The discipline of Love

Children and their parents can learn self-control when Love is the teacher.

Discipline . How often we shy away from the thought! It implies punishment, suffering, and deprivation for the wrongdoer. Yet is this what discipline really is?

As a parent, I thought it was. When my sons were young, there were many times that I did not "spare the rod." I felt deep anguish that I was not able to control either my temper or my sons' outbursts. And often, after having punished the boys, I felt despair that I had allowed anger to hold sway—and guilt, because of the form of punishment I had inflicted. (Anger is hardly an impartial or merciful judge.)

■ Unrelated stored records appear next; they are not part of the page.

# Machine-learning estimates for real and hypothetical materials (not first-principles results)

Q: What does ML-r²SCAN+rVV10 give for the (0001) face of ordered NiW0.5Mo0.5O2Cl2 (P-6m2, #187)?
A: The E_surf is 0.14 J/m².

Q: What does ML-r2SCAN meta-GGA give for the (110) face of Y11Au4Al9 (Cmmm, #65)?
A: The E_surf is 1.27 J/m².

Task: estimate the ML-r²SCAN+U result for the (10-1) face of NaCu2ScF8 (C2/m, #12).
Answer: E_surf 0.43 J/m²

Task: estimate the ML-r2SCAN meta-GGA result for the (151) face of Sc3Ga3Ni7Pt6 (Cmmm, #65).
Answer: E_surf 1.86 J/m²

Task: estimate the ML-r2SCAN meta-GGA result for the (001) face of Li3AlBi2 (Ibam, #72).
Answer: E_surf 0.34 J/m²

Task: estimate the ML-r2SCAN meta-GGA result for the (1-11) face of Fe8BeB15 (P1, #1).
Answer: E_surf 2.15 J/m²

Task: estimate the ML-r2SCAN meta-GGA result for the (0001) face of CuZr2Sb3 (P6_3/mmc, #194).
Answer: E_surf 0.61 J/m²

Q: What does ML-r2SCAN meta-GGA give for the (10-2) face of PuTa3N6 (P2_1/m, #11)?
A: The E_surf is 1.27 J/m².

Task: estimate the ML-r²SCAN+rVV10 result for the (110) face of K2La4O7 (C2/c, #15).
Answer: E_surf 0.78 J/m²

Q: What does ML-r2SCAN meta-GGA give for the (210) surface of PtMgPd (Pnma)?
A: The E_surf is 1.42 J/m².

Task: estimate the ML-r2SCAN meta-GGA result for the (0001) surface of Hf3Ti (P63/mmc).
Answer: E_surf 2.01 J/m²

Task: estimate the ML-r2SCAN meta-GGA result for the (001) face of ordered Ca0.5Sr1.5Si (P2_1/m, #11).
Answer: E_surf 0.63 J/m²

Ba5Ta4O15 (P-3c1, trigonal); ML-r2SCAN; integrated intensity of the strongest infrared absorption band: 6162 km/mol
KRbWBr6 (P-1, triclinic); ML-r2SCAN+U+rVV10 shifted to the HSE06 gap; photon energy hν at the 10 per micron onset of direct absorption: 2.4 eV
Zn2Sn3S (Imm2); ML-r2SCAN+rVV10; ω_p,max: 3.3 eV
AuSn2Se4 (Cc, monoclinic); ML-r2SCAN+rVV10; density of states at the Fermi energy including spin-orbit interaction: 0.26 per eV per atom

## WMoC₂ [Pmm2]
ML-DFT (r2SCAN) results
estimated energy gap: 0.0 eV

## Mg₄ScZn₁₆Si [C2/m]
ML-DFT (r2SCAN) results
unscreened plasma frequency: 4.9 eV

## hexagonal TaS₂(0001) deposited on body-centered cubic Li(110)
ML-r²SCAN+rVV10 results
remark: this method failed a lab check
ideal work of separation (W_sep): 2.3 J/m2

## ZrSn₂Te₄Se₂ [P3m1]
ML-r²SCAN+rVV10 results
E_form: -0.6 eV atom⁻¹

## amorphous In54Ti35Sn11 oxide
ML-DFT (r2SCAN) results
remark: a learned potential made the glass
static relative permittivity: 20

## SrCoCr₂O₈ [P1̄]
ML-r²SCAN+U results
estimated energy gap: 1.8 eV

## AcYb₂N₃ [P4mm]
ML-DFT (r2SCAN) results
E_form: -1.4 eV atom⁻¹

## C₄H₈Cl₂CuN₂O₄ [C2/c]
ML-DFT (r2SCAN) results
r2SCAN high-frequency relative permittivity: 3.0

Output of a DFT surrogate for real and hypothetical materials (not first-principles results).

ML-HSE06 with spin–orbit coupling run on Ga0.5In0.5P/aluminum arsenide (substrate: AlP(001)) (remark: this method failed a lab check) finished: electron barrier from the first layer into the second = -0.34 eV
ML-HSE06 with spin–orbit coupling run on Ga0.875In0.125N/Mg0.375Cd0.25Zn0.375O (substrate: Mg0.3125Zn0.6875O(0001)) (remark: this method failed a lab check) finished: electron barrier from the first layer into the second = -0.09 eV
ML-HSE06 with spin–orbit coupling run on InAs/In0.0625Al0.625Ga0.3125As0.875Sb0.125 on GaAs(001) (remark: this method failed a lab check) finished: electron barrier from the first layer into the second = 0.93 eV
ML-HSE06 with spin–orbit coupling run on In0.6875Ga0.3125As/In0.125Al0.1875Ga0.6875As on In0.625Al0.375As(001) (remark: this method failed a lab check) finished: electron barrier from the first layer into the second = 0.40 eV
ML-HSE06 with spin–orbit coupling run on Al0.8125In0.1875N/Zn0.625Mg0.375O (substrate: GaN(0001)) (remark: this method failed a lab check) finished: electron barrier from the first layer into the second = -0.17 eV
ML-HSE06 with spin–orbit coupling run on gallium antimonide/GaSb0.3125As0.6875 (substrate: InP(001)) (remark: this method failed a lab check) finished: electron barrier from the first layer into the second = -0.55 eV
ML-HSE06 with spin–orbit coupling run on Hg0.25Zn0.5625Cd0.1875S0.5625Se0.25Te0.1875/Al0.3125Ga0.6875As0.1875Sb0.8125 on GaAs(001) (remark: this method failed a lab check) finished: electron barrier from the first layer into the second = 0.65 eV
ML-HSE06 with spin–orbit coupling run on In0.1875Al0.1875Ga0.625As/CdS on InP(001) (remark: this method failed a lab check) finished: electron barrier from the first layer into the second = -0.27 eV
ML-HSE06 with spin–orbit coupling run on indium arsenide/Hg0.1875Cd0.5Mg0.3125S (substrate: InP(001)) (remark: this method failed a lab check) finished: electron barrier from the first layer into the second = 0.38 eV
ML-HSE06 with spin–orbit coupling run on Al0.875In0.125N/Zn0.875Cd0.125O (substrate: ZnO(10−10)) (remark: this method failed a lab check) finished: electron barrier from the first layer into the second = -1.13 eV
ML-HSE06 with spin–orbit coupling run on Ga0.6875In0.3125As/germanium (substrate: In0.875Al0.125P(110)) (remark: this method failed a lab check) finished: electron barrier from the first layer into the second = -0.01 eV
ML-HSE06 with spin–orbit coupling run on InSb0.0625As0.9375/In0.9375Ga0.0625As0.8125P0.1875 (substrate: InAs(001)) (remark: this method failed a lab check) finished: electron barrier from the first layer into the second = 0.09 eV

# Properties predicted by machine learning for real and hypothetical materials (not simulated directly)

When MgGe(VO₄)₂ (C2/m, monoclinic) is calculated with ML-DFT-r2SCAN, the energy separation to the next conduction band is 0.2 eV.
We ran ML-DFT-r2SCAN on the cadmium zinc beryllium telluride CdZn₂Be₂Te₅ (C2, monoclinic) and found that its energy separation to the next conduction band is 0.2 eV.
When LaYTeO₆ (P2₁2₁2₁, orthorhombic) is calculated with ML-DFT-r2SCAN, the energy separation to the next conduction band is 0.3 eV.
When Na3HPo (Pm-3m) is calculated with ML-r2SCAN+rVV10, the energy separation to the next conduction band is 0.8 eV.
Compound & Method & Remark & Result \\
\hline
non-crystalline tantalum aluminum hafnium oxide (Ta0.59Al0.31Hf0.1O2.14) & ML-r²SCAN with HSE06's shift & a learned potential made the glass; this method failed a lab check & predicted Tauc gap 4.83 eV \\
In0.875Ga0.125As0.125P0.875–AlGaAs (Al fraction 0.6875) heterointerface, strained to Ge (110) & ML-HSE06 + spin-orbit coupling & this method failed a lab check & VBO (first layer − the second layer) 0.19 eV \\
Estimates, from a fitted model

# ML-estimated incompressibility [GPa]; ML-estimated Youngs modulus [GPa]; ML-estimated highest phonon frequency [cm⁻¹]; ML-estimated shear modulus [GPa]
Ge2HoPt2: 147 79 251 28
Ge2NiO6Sr: 109 135 881 54
TeSeO5: 37.0 61 907 24
La2S4O11: 37.3 49.3 1114 19
CaMgTi2O6: 171 257 794 100
Mn4Ta2S9: 55 74 397 31
Pd3Bi2Te2: 65 49.8 179 17
Ni2.925Ca0.081Mg0.069Al1.9Si2.97Ge0.03O12: 194 270 994 110
V4CaK2O12: 41.3 56 998 22
RuCoBa2Se6: 51 50.0 263 19
Cs2SBr6: 13.5 17.8 305 7.0
TiNb0.92S0.08AlCr: 150 189 391 73
Ar0.8Na0.2: 4.49 6.2 252 2.5
Mn3Al2(GeO4)3: 172 208 877 80
HgS0.32Se0.68: 57 41.2 260 16
VO3: 51 80 1020 31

Estimates, from a fitted model

MoC displays an ML-estimated formation enthalpy of -0.10 eV/atom. Gd5O3 displays an ML-estimated formation enthalpy of -2.41 eV/atom. MgH6SeO7 displays an ML-estimated formation enthalpy of -1.32 eV/atom. Hf5Ge4 displays an ML-estimated formation enthalpy of -0.84 eV/atom.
Properties predicted by machine learning for known or invented materials (not first-principles results):

With ML-r²SCAN, we obtain for titanium dissolved at low concentration in elemental rhodium (space group No. 225) a solution energy relative to the elemental solute of -2.68 eV.
With ML-HSE06, we obtain for a vacancy on the H sublattice in strontium imide (space group No. 62) (remark: further charges may be stable) a (0/1-) thermodynamic transition level above the valence band edge of 1.09 eV.
With ML-r²SCAN, we obtain for Mg2Pt2Zn3 (space group C2/m) a Drude plasma energy ħΩ_p of 6.13 eV.
With ML-RPBE, we obtain for Li2MgGeTe4 (130) (space group No. 82) a RPBE ΔE_ads(*O) of 0.53 eV.
With ML-HSE06+SOC, we obtain for Si0.5Ge0.5/In0.5625Ga0.4375P on Hg0.5625Zn0.4375S0.5Se0.5(110) (remark: this method failed a lab check) a conduction band step from Si0.5Ge0.5 to In0.5625Ga0.4375P of 0.28 eV.
Calculations on non-crystalline Ge–Si–As–S (12 at.% Ge, 11 at.% Si, 44 at.% As and 33 at.% S) with ML-r2SCAN+D3 (remark: a learned potential made the glass) yield a formation energy of -0.16 eV atom⁻¹.
Calculations on amorphous SiO2/HfO2 with an oxide layer of 75% Ti and 25% W with ML-r²SCAN (remark: a learned potential made the glass; this method failed a lab check; the HfO2 is largely crystalline) yield a ΔVt of -0.150 V.
With ML-r2SCAN+U+rVV10, we obtain for the (010) surface of P2FeO3(SO4) (space group No. 57) (from the bulk band edges) an ionization potential of 6.26 eV.
With ML-r²SCAN, we obtain for the (0001) surface of Nd5S4 (space group R-3m) a r2SCAN E_ad(CO) of -2.76 eV.
With ML-r²SCAN, we obtain for Sr5AuAg4 (space group No. 123) a Drude plasma energy ħΩ_p of 5.26 eV.
Calculations on Ba2YTaSe6 (space group No. 14) with ML-r²SCAN yield an electronic part of the relative permittivity (ε_el) of 9.7.
With ML-r2SCAN+rVV10, we obtain for the Re(10-10)/α-In2Se3 monolayer (tetrahedral In down) contact an ideal work of separation (unrelaxed) of 4.63 J/m².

In my remorse I often punished myself with days of self-condemnation. Only after I had suffered greatly would I turn to a Christian Science practitioner for help in removing the mental darkness through prayer. There was progress, but oh! so slow. I seemed so easily to slide back into anger. I dimly saw that discipline was a form of education, but in the crisis of dealing with the screaming and fighting, I felt entirely unable to reason with the boys. At times I was able to stop their outbursts and then instruct them (and myself) about the necessity for self-discipline. Yet even this was not enough. I needed to stop viewing discipline as a matter of human ways and means—as punishment, deprivation of privileges, scolding. Circumstances were forcing me to find a higher concept—to see discipline as the persistent acknowledgment and growing appreciation of man's true status as the beloved child of God, always under the control of the one Mind, God.